** Opening SUPPLIED TEXT block **

Today was a beautiful day – it was warm and smelled like spring – do you know what I mean? The daffodils in the orchard had opened up, along with the grape hyacinths. Lots of buds on the apple, peach, pear, plum and nectarine trees. I just love all that new life waiting to burst forth!
There is nothing like a good cookie, don’t you agree? We serve a lot of them here – for tours and receptions, coffee hours, lunch desserts, to name a few; so I have found the recipes that work well in quantity and that I really like. And actually a lot of other people really like them, too. I have a weakness for white chocolate. I love other chocolate, too, but I really like white chocolate – and yes I know it’s not really even chocolate, but I do really like it! Anyway, I thought that it would be a great companion to cranberries – which are so Cape Cod – and pecans, so I started experimenting with recipes that would stand up to that threesome. Here is the result:
White Chocolate Cranberry Pecan Cookie
- Combine sugars, butter, shortening, salt, baking soda; cream together.
- Add eggs slowly.
- Add flour.
- Mix until just combined; do not over mix.
- Add white chocolate chips, cranberries and nuts, mix just enough to combine.
- Drop by large tablespoonfuls ( I use a #40 ice cream scoop) onto a parchment lined or greased pan.
- Bake in a 350 degree oven for 15 to 17 minutes or until golden brown on the edges.

** Closing SUPPLIED TEXT block **

TASK INSTRUCTIONS:
1 > Explain why the writer of the cookie recipe text has found recipes that work well in quantity. Use one to three sentences.
2 > Answer these short questions from the cookie recipe text, marking your answers (a), (b) and (c).
(a) Which flowers had opened up along with the daffodils?
(b) What size of ice cream scoop does the writer use?
(c) How long should the cookies bake in a 350 degree oven?

** Opening INFORMATION SUPPLIED block **

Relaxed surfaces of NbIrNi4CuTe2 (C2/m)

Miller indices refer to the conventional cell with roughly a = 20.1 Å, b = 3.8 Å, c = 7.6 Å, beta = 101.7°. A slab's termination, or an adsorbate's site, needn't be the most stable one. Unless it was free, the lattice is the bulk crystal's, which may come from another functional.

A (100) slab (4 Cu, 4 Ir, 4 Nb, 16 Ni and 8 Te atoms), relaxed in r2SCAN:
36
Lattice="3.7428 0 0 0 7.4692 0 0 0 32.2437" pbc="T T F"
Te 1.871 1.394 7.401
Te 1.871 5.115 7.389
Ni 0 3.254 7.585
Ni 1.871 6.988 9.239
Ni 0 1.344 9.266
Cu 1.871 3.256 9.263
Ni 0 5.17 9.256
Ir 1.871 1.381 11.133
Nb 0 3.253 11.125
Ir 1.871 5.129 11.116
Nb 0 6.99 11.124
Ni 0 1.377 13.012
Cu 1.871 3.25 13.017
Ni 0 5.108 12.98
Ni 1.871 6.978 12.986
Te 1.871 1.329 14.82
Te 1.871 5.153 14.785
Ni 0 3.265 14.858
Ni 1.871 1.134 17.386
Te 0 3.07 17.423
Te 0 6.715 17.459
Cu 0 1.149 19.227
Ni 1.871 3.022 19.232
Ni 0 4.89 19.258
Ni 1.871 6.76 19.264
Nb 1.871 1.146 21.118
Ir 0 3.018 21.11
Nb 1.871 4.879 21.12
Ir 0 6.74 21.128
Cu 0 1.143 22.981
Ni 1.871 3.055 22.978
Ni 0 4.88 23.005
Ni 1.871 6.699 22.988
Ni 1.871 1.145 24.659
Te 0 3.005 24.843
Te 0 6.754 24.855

** Closing INFORMATION SUPPLIED block **

EXERCISE RESULTS:
1 > The writer has found such recipes because a lot of cookies are served there. They are served for tours and receptions, coffee hours and lunch desserts, to name a few.

2 >
(a) The grape hyacinths had opened up along with the daffodils.
(b) The writer uses a #40 ice cream scoop.
(c) The cookies should bake for 15 to 17 minutes or until golden brown on the edges.